Let me start with a question. When do you think the UN Security Council first debated the impact of climate change? During the 1980s? The 1990s? Just a few years ago?
Not even close. The answer is actually 2007.
It’s a sign that, at last, there is a growing consensus that climate change is our major environmental challenge. Studies, such as the Stern report, have shown it is also an industrial challenge. But its consequences are likely to make it a huge security challenge too.
At a recent UK Foreign Office briefing, maps of recent areas of conflict and civil unrest were overlaid on countries hit hardest by climate change. They were almost an exact match.
So why is climate change a security issue? Because climate change’s threat to our key resources for life – land and water – have a major political impact.
We need land for agriculture. But the clearing of tropical rainforests, for example, will only exacerbate the effects of climate change.
In the Sahara, every hectare of land that can be cultivated is being used. The IPCC’s (Intergovernmental Panel on Climate Change) 4th Assessment says that as early as 2020 yields from rain-fed agriculture in Africa could be reduced by 50 per cent.

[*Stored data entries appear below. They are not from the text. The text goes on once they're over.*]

When ordered Hf0.5Zr0.25Ti0.25O2 [C222] is calculated with r²SCAN+D3(BJ), the calculated E_g is 3.44 eV.
When Sr2RhO4 [I4/mmm] is calculated with LAK, the calculated E_g is 0.00 eV.
We ran PBE on Mg6SeTe5 [P3m1] (+1.8% shear, axes [1-100] and [0001]) and found that its calculated E_g is 2.00 eV.
We ran PBE+rVV10L on WTiSe2Te2 [P-6m2] (ε_biax = +0.5% in the (0001) plane) and found that its calculated E_g is 0.00 eV.
When HfO2 (phase not stated) is measured, the band gap is 5.5 eV. We ran GW (G0W0@PBE) on tetragonal HfO2 and found that its calculated E_g is 6.35 eV.
We ran HSE06+D3(BJ) on ordered AlP0.5Sb0.5 [R3m] and found that its calculated E_g is 1.02 eV.
We ran SCAN on ordered Ge0.25Si0.75 [P-3m1] and found that its calculated E_g is 0.60 eV.
When Rb4HgP2 [R-3m] (on the lattice of K4HgP2) is calculated with PBE0@PBE, the calculated E_g is 2.34 eV.
When a sheet of Sn2GeS6 (on the lattice of Sn2GeSe6) is calculated with HSE06, the calculated E_g is 2.23 eV.
As measured, BN (F-43m) has a band gap of 6.4 eV (cubic). We ran PBE0 on BN [F-43m] and found that its calculated E_g is 6.64 eV.
When TaNbCN [R3m] (+6.75% shear, axes [1-100] and [0001]) is calculated with r2SCAN, the calculated E_g is 0.00 eV.
We ran WC on HfTi3O8 [P2/m] and found that its calculated E_g is 2.00 eV.
We ran PBE on Y4P2Se3 [P-6m2] and found that its calculated E_g is 0.00 eV.
We ran PBEsol on HfMoS2Te2 [P3m1] (+0.8% biaxial strain in the (0001) plane) and found that its calculated E_g is 0.00 eV.
When InGa2PAs2 [Imm2] is calculated with HSE06@PBE, the calculated E_g is 1.23 eV.
When ordered YTa0.5Nb0.5O4 [P2] is calculated with LAK, the calculated E_g is 4.14 eV.
We ran HSE06@PBE on CSi5N8 [I-4] (-1.5% strain applied along the [001] axis) and found that its calculated E_g is 3.70 eV.
When H3TeCCl3 [P2_1/c] (uniaxial strain ∥ [010]: +2%, transverse dimensions constant) is calculated with PBEsol+D3, the calculated E_g is 2.85 eV.
We ran PBEsol on AlScTa2O8 [P2] and found that its calculated E_g is 3.52 eV.
In the lab, PbSnO3 (Fd-3m) shows a band gap of 2.8 eV (powder, UV-vis diffuse reflectance). We ran B3PW91 on cubic perovskite PbSnO3 and found that its calculated E_g is 2.94 eV.
In the lab, unstrained Ge0.8Si0.2 (diamond, random alloy, Fd-3m) shows a band gap of 0.85 eV (300 K). When ordered Ge0.8Si0.2 [C2/m] (ε_biax = -1.6% in the (100) plane) is calculated with revPBE, the calculated E_g is 0.30 eV.
Experimentally, InTe (tetragonal TlSe-type, I4/mcm) has a band gap of 0.4 eV (77 K, scanning tunnelling spectroscopy). We ran HSE03 on InTe [P6_3/mmc] and found that its calculated E_g is 0.00 eV.
We ran r2SCAN on ordered SnGe0.5Si1.5N4 [Pm] (-1.2% strain applied along the [001] axis) and found that its calculated E_g is 2.24 eV.
Experiment gives ZrS2 (phase not stated) a band gap of 1.68 eV (single crystal, 298 K, indirect, E perpendicular to c, optical transmission). We ran HSE06@PBE on ZrS2 [P4_2/nmc] and found that its calculated E_g is 1.94 eV.
When Cs4MgAs2Cl12 [R-3m] ((10-10)-plane biaxial strain: +1%, cell clamped out of plane) is calculated with HSE06@PBE, the calculated E_g is 4.18 eV.
Experimentally, unstrained Si3N4 (P31c) has an optical gap of 5.6 eV (powder, diffuse reflectance edge). We ran r2SCAN on alpha-Si3N4 (ε_biax = +1% in the (0001) plane) and found that its calculated E_g is 5.07 eV.
When Pt2PdGe2 [Amm2] (at 2.5 GPa) is calculated with PBE, the calculated E_g is 0.00 eV.
We ran HSE06@PBE on α-LiAlO2 [R-3m] (+1% biaxial strain in the (11-20) plane) and found that its calculated E_g is 8.53 eV.
When Mo3ReS8 [P-6m2] (P = 1.5 GPa) is calculated with GFN1-xTB (tight binding) (remark: doubtful: it relaxed to a cell whose proportions differ from the given one's by over 8%), the calculated E_g is 0.00 eV.
When LaCo2Si [R-3m] (keeping the LaPt2Si lattice) is calculated with optB86b-vdW, the calculated E_g is 0.00 eV.
When WSTe [R3m] is calculated with rVV10, the calculated E_g is 0.59 eV.
Experiment gives Zn3In2S6 (P3m1) a band gap of 2.8 eV (optical absorption). When Zn3In2S6 [P3m1] is calculated with PBE0, the calculated E_g is 1.53 eV.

As ice-caps melt and open up the possibility of accessing reserves of oil and gas, or opening new shorter navigation routes, the chance of territorial disputes grows
Pressure on the cultivated land there will lead to tensions between nomadic peoples and farmers, between neighbouring tribal groups and between states. As agricultural output falls, populations will move, internally or across national borders.
Another consequence of climate change will be changes in rain patterns. Some parts of the world will see devastating flooding. Others will suffer from drought. Freshwater will become a scarce and sought-after commodity, and its sources will be potential flash-points for conflicts.

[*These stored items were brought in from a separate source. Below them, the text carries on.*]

Simulation summary

PBEsol run on tetragonal Al₂Y (I4/mmm) finished: crystallographic density D_x = 3.853 g/cm^3, mean nearest-neighbour distance = 2.877 Å, unit cell dimension a = 3.319 Å, c = 11.18 Å, mean Al-site bond distance (CN = 12) = 3.068 Å; vs experiment: Al2Y (Fd-3m): density 3.933 g/cm³ (X-ray density)
SevenNet-l3i5 (machine-learned potential) run on trigonal In₃Ga₃As₂Sb₄ (P3m1) finished: Voigt–Reuss–Hill shear modulus = 16.37 GPa, E_VRH = 42.73 GPa, stiffness matrix element C11 = 59.41 GPa, stiffness matrix element C12 = 25.67 GPa, stiffness matrix element C13 = 23.13 GPa, stiffness matrix element C33 = 67.05 GPa
r2SCAN+SOC run on Mo3Al (Immm) finished: average DOS within approximately ±0.2 eV of the Fermi level = 0.706 states/eV per atom, mean magnitude of the group velocity on the Fermi surface = 3.862 10⁵ m/s
PBEsol run on rhombohedral MgHfF₆ (R3̄) finished: m_e* = 0.61 m0
PET-OMAD-S (machine-learned potential) run on rhombohedral Ca₂AuN (R3m) finished: bulk modulus = 59 GPa
PET-OMat-S (machine-learned potential) run on tetragonal ScTaTiFe₃ (I4/mmm) finished: Voigt–Reuss–Hill shear modulus = 85.19 GPa, E_VRH = 218.6 GPa, highest Γ-point phonon frequency of the simulation cell = 325.5 cm-1, ΔH_mix relative to ScTi₂Fe₃ (P4/mmm) and ScTa₂Fe₃ (P4/mmm) = -21.83 meV atom⁻¹, Poisson's ratio from the Hill-averaged bulk and shear moduli = 0.283, speed of sound (longitudinal, polycrystalline) = 5.692 km s⁻¹
r²SCAN run on hexagonal WPtCu (P6̄m2) finished: E_f = -0.05 eV atom⁻¹
PET-OMat-S+D3(BJ) (machine-learned potential) run on triclinic CsSiS₃ (P1̄) finished: bulk modulus = 27 GPa
HLE16 run on orthorhombic ordered Zn₀.₂₅Cd₀.₇₅S₀.₅Te₀.₅ (Fmm2) finished: mean high-frequency relative permittivity = 5.342, direction-averaged n(0) = 2.311
PET-OMat-S (machine-learned potential) run on LiCuIn2Te4 (I-42m) finished: Voigt–Reuss–Hill shear modulus = 14.88 GPa, E_VRH = 38.69 GPa, stiffness matrix element C11 = 45.66 GPa, stiffness matrix element C12 = 26.78 GPa, stiffness matrix element C13 = 25.67 GPa, stiffness matrix element C33 = 43.28 GPa
PBEsol run on monoclinic Ga₃In₂Bi₃Sb₂ (C2) finished: average DOS within approximately ±0.4 eV of the Fermi level = 0.083 states/eV per atom, highest Γ-point phonon frequency of the simulation cell = 202.2 cm-1
vdW-DF-C09 run on tetragonal Y₄Au₃Li (P4/mmm), -2.4% biaxial strain in the (001) plane finished: average DOS within approximately ±0.2 eV of the Fermi level = 0.703 states/eV per atom, E_strain = 9.572 meV atom⁻¹, mean in-plane normal stress in the tension-positive convention = -2.634 GPa
rigid-ion Morse (force field) run on monoclinic ordered Sr₂Sn₀.₅Ge₀.₅O₄ (C2/m) finished: bulk modulus = 121 GPa
LDA run on monoclinic GeSi₅ (P2/m) finished: calculated band gap = 0.38 eV
LDA run on tetragonal Ga₄NP₂Sb (P4̄m2) (remark: without LO-TO splitting) finished: maximum zone-center phonon frequency (no LO-TO splitting) = 444 cm-1
HISS run on A15 Ta₃Pt finished: bulk modulus = 253 GPa
PBEsol run on C49-TiSi₂ finished: electron-phonon coupling constant λ = 0.188, mean free path l_e of conduction electrons at 300 K = 14.09 nm
PET-MAD-S 1.6 (machine-learned potential) run on orthorhombic ordered YSc₀.₅In₀.₅N₂ (Pmmm) finished: E_f = -1.50 eV atom⁻¹
r²SCAN run on tetragonal BaSiClF₅ (I4mm) (remark: doubtful: the cell and its end members may not have kept one structure) finished: ΔH_mix relative to BaSiF₆ (Fm3̄m) and BaSiCl₆ (Fm3̄m) = -16.72 meV atom⁻¹
PBEsol run on orthorhombic YNiAl₂ (Cmcm) finished: E_f = -0.66 eV atom⁻¹
HSE06 run on wolframite-type NiMoO4 (P2/c), -2% biaxial strain in the (010) plane (remark: not the ground state) finished: unit cell dimension a = 4.512 Å, b-axis length = 5.803 Å, c = 4.752 Å, crystallographic density D_x = 5.837 g/cm^3, mean nearest-neighbour distance = 1.835 Å, shortest Ni nearest-neighbour distance = 1.997 Å
r²SCAN run on monoclinic Au₃CuAg₂ (C2/m), +3% uniaxial strain along [010] finished: frequency of the lowest Γ-point optical mode (negative values denote imaginary frequencies) = 58.96 cm-1
optB88-vdW run on tetragonal Hf₂ZrRh (P4/mmm), -1.6% uniaxial strain along [110] finished: cell volume per atom = 19.7 Å3/atom
PET-OMAD-S (machine-learned potential) run on monoclinic Cs₂BaCd₂Se₄ (C2/m), +3.6% uniaxial strain along [100] finished: E_strain = 5.046 meV atom⁻¹, uniaxial stress (tension positive) = 1.258 GPa
r²SCAN run on tetragonal ordered Hf₀.₅Zr₀.₅MoSi (I4mm) finished: E_f = -0.65 eV atom⁻¹
HSE06 run on tetragonal ordered Ga₀.₂Sc₀.₈N (I4̄) finished: crystallographic density D_x = 3.855 g/cm^3, mean nearest-neighbour distance = 2.041 Å, unit cell dimension a = 7.579 Å, c = 4.793 Å, mean interatomic distance between scandium and its 4 nearest neighbouring atoms = 2.097 Å
PBEsol run on WAl (Pm-3m) finished: cell volume per atom = 14.9 Å3/atom
r2SCAN+rVV10 run on tetragonal Ti₃MoCuNi (I4/mmm), -1% biaxial strain in the (110) plane finished: average DOS within approximately ±0.4 eV of the Fermi level = 1.028 states/eV per atom, E_strain = 1.778 meV atom⁻¹, mean in-plane normal stress in the tension-positive convention = -1.929 GPa
HSE03 run on Cd5SSe4 (I-4m2) finished: calculated band gap = 1.41 eV
PBEsol run on Ti2Nb (Cmcm) finished: cell volume per atom = 17.0 Å3/atom
r2SCAN+D4 run on monoclinic CuAlSeS (Pm) finished: highest Γ-point phonon frequency of the simulation cell = 491.4 cm-1, ΔH_mix relative to CuAlSe₂ (P42/m) and CuAlS₂ (P42/m) = 0.664 meV atom⁻¹
r2SCANh run on monoclinic Ti₂N₂O (C2/m) finished: calculated band gap = 1.51 eV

As ice-caps melt and open up the possibility of accessing reserves of oil and gas, or opening new shorter navigation routes, the chance of territorial disputes grows.

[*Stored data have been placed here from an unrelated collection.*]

DFT results

crystal, space group, system, functional, remark, result
ZnCd2Mg2Te5, I-4m2, "neutral zinc monovacancy, 50 atoms/cell", HSE06, doubtful, total spin moment m_s of the cell 2 Bohr magnetons
LiLa2MoO6, P21/c, "S substituting for O (site 2 of 3), 1 in 24", r²SCAN, -, total spin moment m_s of the cell 4 Bohr magnetons; maximum site-projected spin moment 0.558 Bohr magnetons
HfPbK2Se4, P2/m, "neutral antisite potassium on the lead sublattice, 32 atoms/cell", r2SCAN+rVV10, doubtful, total spin moment m_s of the cell 0.000 Bohr magnetons; maximum site-projected spin moment 0.000 Bohr magnetons
NaH4AsO5, P21/m, "Sn substituting for As, 1 in 4", r2SCAN+D3(BJ), -, total spin moment m_s of the cell 1 Bohr magnetons; maximum site-projected spin moment 0.858 Bohr magnetons
Ba4P2S, I4_1/amd, "neutral barium monovacancy, 28 atoms/cell", r2SCAN+D3(BJ), -, total spin moment m_s of the cell 2 Bohr magnetons
ilmenite nickel titanium trioxide, R-3, "molybdenum-on-titanium substitution, 12.5% Mo doping", PBEsol, not the ground state, total spin moment m_s of the cell 14 Bohr magnetons; maximum site-projected spin moment 1.492 Bohr magnetons
Fr2CdSe2, Ibam, "Ga substituting for Cd, 1 in 6", r²SCAN, "doubtful: the moment doesn't fit the electron count, so bands are partly filled on this k-mesh", total spin moment m_s of the cell 0.889 Bohr magnetons; maximum site-projected spin moment 0.202 Bohr magnetons
TiPdGe, F-43m, "neutral Ge vacancy, 48-atom cell", PBEsol, -, total spin moment m_s of the cell 2 Bohr magnetons; maximum site-projected spin moment 0.231 Bohr magnetons
cinnabar-type mercury monoxide, -, "phosphorus-on-oxygen substitution, 1 of 12 replaced", r2SCAN+D3(BJ)-ATM, -, total spin moment m_s of the cell 1 Bohr magnetons; maximum site-projected spin moment 0.365 Bohr magnetons
Al4InP2As3, I-4m2, "titanium-on-indium substitution, 1 of 5 replaced", r2SCAN+rVV10, -, total spin moment m_s of the cell 1 Bohr magnetons; maximum site-projected spin moment 0.858 Bohr magnetons
NaK3P2O6F2, P-3m1, "neutral fluorine monovacancy, 42 atoms/cell", SCAN+rVV10, -, total spin moment m_s of the cell 1 Bohr magnetons; maximum site-projected spin moment 0.193 Bohr magnetons
Ge2N2O, Cm, "silver-on-germanium substitution, 1 of 12 replaced", TASK, -, total spin moment m_s of the cell 1 Bohr magnetons; maximum site-projected spin moment 0.377 Bohr magnetons
NiPt4, I4/m, "neutral interstitial oxygen atom, 30 atoms/cell", HISS, "doubtful: the cells may be in different spin or electronic states, so their differences needn't come from the stated change", total spin moment m_s of the cell 18.27 Bohr magnetons
zircon-type hafnium(IV) silicate, -, "rhenium-on-silicon substitution, 25% Re doping", PBEsol, -, total spin moment m_s of the cell 3 Bohr magnetons
Hf2LaNaO6, Imm2, "antimony-on-hafnium substitution, 1 of 8 replaced", mTASK, -, total spin moment m_s of the cell 1.001 Bohr magnetons; maximum site-projected spin moment 0.319 Bohr magnetons
dimagnesium silicate, Cmc2_1, "bismuth-on-magnesium substitution (4-fold site), 1 of 20 replaced", r2SCAN+D4, -, total spin moment m_s of the cell 1 Bohr magnetons; maximum site-projected spin moment 0.082 Bohr magnetons
lithium hexafluoroplumbate(IV), R3, "neutral fluorine monovacancy (site 2 of 2), 36 atoms/cell", r2SCAN+rVV10, -, total spin moment m_s of the cell 1 Bohr magnetons; maximum site-projected spin moment 0.181 Bohr magnetons
rhombohedral KNbO3, R3m, "Y substituting for Nb, 1 in 7", r²SCAN, -, total spin moment m_s of the cell 2 Bohr magnetons; maximum site-projected spin moment 0.223 Bohr magnetons
zinc blende ZnSe, F-43m, "iridium-on-zinc substitution, 1 of 16 replaced", LDA (VWN), -, total spin moment m_s of the cell 3 Bohr magnetons; maximum site-projected spin moment 1.333 Bohr magnetons
Al4CoRh3, P4/mmm, "lead-on-aluminum substitution (8-fold site), 1 of 16 replaced", PBEsol, doubtful, total spin moment m_s of the cell 1.481 Bohr magnetons
AlGa2InAs4, Pm, "neutral arsenic monovacancy (next to 2 Al, 1 Ga and 1 In), 32 atoms/cell", revTPSS, "doubtful: the moment doesn't fit the electron count, so bands are partly filled on this k-mesh", total spin moment m_s of the cell 0.664 Bohr magnetons; maximum site-projected spin moment 0.048 Bohr magnetons
Cd6MgSe3Te4, R3m, "indium-on-cadmium substitution (site 5 of 6), 1 of 18 replaced", r2SCAN+D4, "doubtful: the moment doesn't fit the electron count, so bands are partly filled on this k-mesh", total spin moment m_s of the cell 0.556 Bohr magnetons; maximum site-projected spin moment 0.128 Bohr magnetons
HgZn3Te4, R3m, "Bi substituting for Te (site 4 of 4), 1 in 16", PBEsol, "doubtful: the moment doesn't fit the electron count, so bands are partly filled on this k-mesh", total spin moment m_s of the cell 0.511 Bohr magnetons; maximum site-projected spin moment 0.071 Bohr magnetons
Ca2VO3, Immm, "N substituting for O (site 1 of 2), 1 in 24", AM05, -, total spin moment m_s of the cell 1 Bohr magnetons; maximum site-projected spin moment 2.367 Bohr magnetons
cuprous aluminum tetrabromide, P-42c, "tin-on-aluminum substitution, 1 of 4 replaced", HSE06, doubtful, total spin moment m_s of the cell 0.000 Bohr magnetons; maximum site-projected spin moment 0.000 Bohr magnetons
indium gallium zinc oxide, R3m, "rhodium-on-zinc substitution, 1 of 7 replaced", PBEsol, "doubtful: the moment doesn't fit the electron count, so bands are partly filled on this k-mesh", total spin moment m_s of the cell 1.406 Bohr magnetons; maximum site-projected spin moment 0.893 Bohr magnetons
Al4GaN5, Cm, "neutral nitrogen monovacancy (site 2 of 5), 50 atoms/cell", r2SCAN+D3(BJ), -, total spin moment m_s of the cell 1 Bohr magnetons; maximum site-projected spin moment 0.073 Bohr magnetons
Bi3SbSeTe5, Cm, "neutral Bi vacancy (site 2 of 3), 30-atom cell", optPBE-vdW, "doubtful: the moment doesn't fit the electron count, so bands are partly filled on this k-mesh", total spin moment m_s of the cell 0.522 Bohr magnetons; maximum site-projected spin moment 0.073 Bohr magnetons
VZr3Te8, R-3m, "arsenic-on-tellurium substitution (next to 1 V and 2 Zr), 1 of 16 replaced", HSE06+D3(BJ), -, total spin moment m_s of the cell 2.24 Bohr magnetons; maximum site-projected spin moment 2.023 Bohr magnetons
ZrSHCl, R3m, "neutral Cl interstitial, 28-atom cell", DD-RSH-CAM, doubtful, total spin moment m_s of the cell 0.250 Bohr magnetons; maximum site-projected spin moment 0.079 Bohr magnetons
stannite-type HgCu2SiTe4, -, "bismuth-on-mercury substitution, 1 of 5 replaced", mBEEF, -, total spin moment m_s of the cell 0.946 Bohr magnetons; maximum site-projected spin moment 0.201 Bohr magnetons
CoAuS2, R-3m, "nickel-on-cobalt substitution, 1 of 7 replaced", r²SCAN, -, total spin moment m_s of the cell 1 Bohr magnetons; maximum site-projected spin moment 0.710 Bohr magnetons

This scenario is only possible. As time goes by, and if we do nothing, it becomes probable. But it is not inevitable. Action, and science’s contribution, can improve the outlook.
At a fairly simple level, if we want to tackle a problem, we need to understand it. The scientific community has come a long way in developing detailed and accurate models that help us understand the implications of environmental change.
As the science develops and the models become more sophisticated, these forecasts can be made at a local level. This will help us not only anticipate what will happen, but maybe also mitigate the impact of particular events.
In environmental matters, science is not just a practical tool. Where many issues can bring people into conflict, science often brings them together.
Tackling problems in the pipeline? Research can offer new ways of meeting rising energy demands
(© NATO )
I attended a good example of this recently in Cape Town, at the Global Earth Observation summit. I saw ministers and officials from over 70 governments and 40 international organisations committed to working together to develop a "system of systems" to monitor what is happening to our planet. This system will not only keep everyone better informed and working with the same data, but there will also give momentum to work together to find solutions.
A root issue in tackling climate change is to break the link between economic development and fossil fuels. Various options are available – biomass, solar, wind, water, wave, nuclear, carbon capture and storage. But all require more work if they are to be real market competitors.
The European Commission recently proposed a Strategic Energy Technology Plan, which highlights how Europe can pool its energy research resources and make them work more effectively, so that a low-carbon future becomes a present reality.
Of course, tackling climate change is not just about energy research. I believe that the EU's Seventh Framework Programme for Research and Development, worth over 50 billion euro, is a clear example of the multi-faceted research effort that is required.
Where many issues can bring people into conflict, science often brings them together
We are supporting the development of new, cleaner forms of technology in our transport research programme, including €800 million for an integrated programme with industry that addresses the aviation industry.
We are looking at areas that can make a difference. For example
Materials research can make huge advances in the energy efficiency of buildings, or cheap sustainable production of solar panels.
In the environment field, we can work to improve waste treatment systems, protecting existing water supplies.
We can design more efficient irrigation systems.
Our biotechnology and agriculture research can support the development of drought resistant crop varieties and identify how to make the best use of the available land.
We can harness the power of information technology to help us use resources more efficiently.
And socio-economic research can be invaluable in understanding the scale of the problem, its impact on our economies and societies, and the policy responses.
Climate change is a security issue, just as it is a social and economic issue. I hope that finally understanding this will focus minds on finding solutions. And in turn, I hope this will lead to the recognition of science’s crucial role in our common future.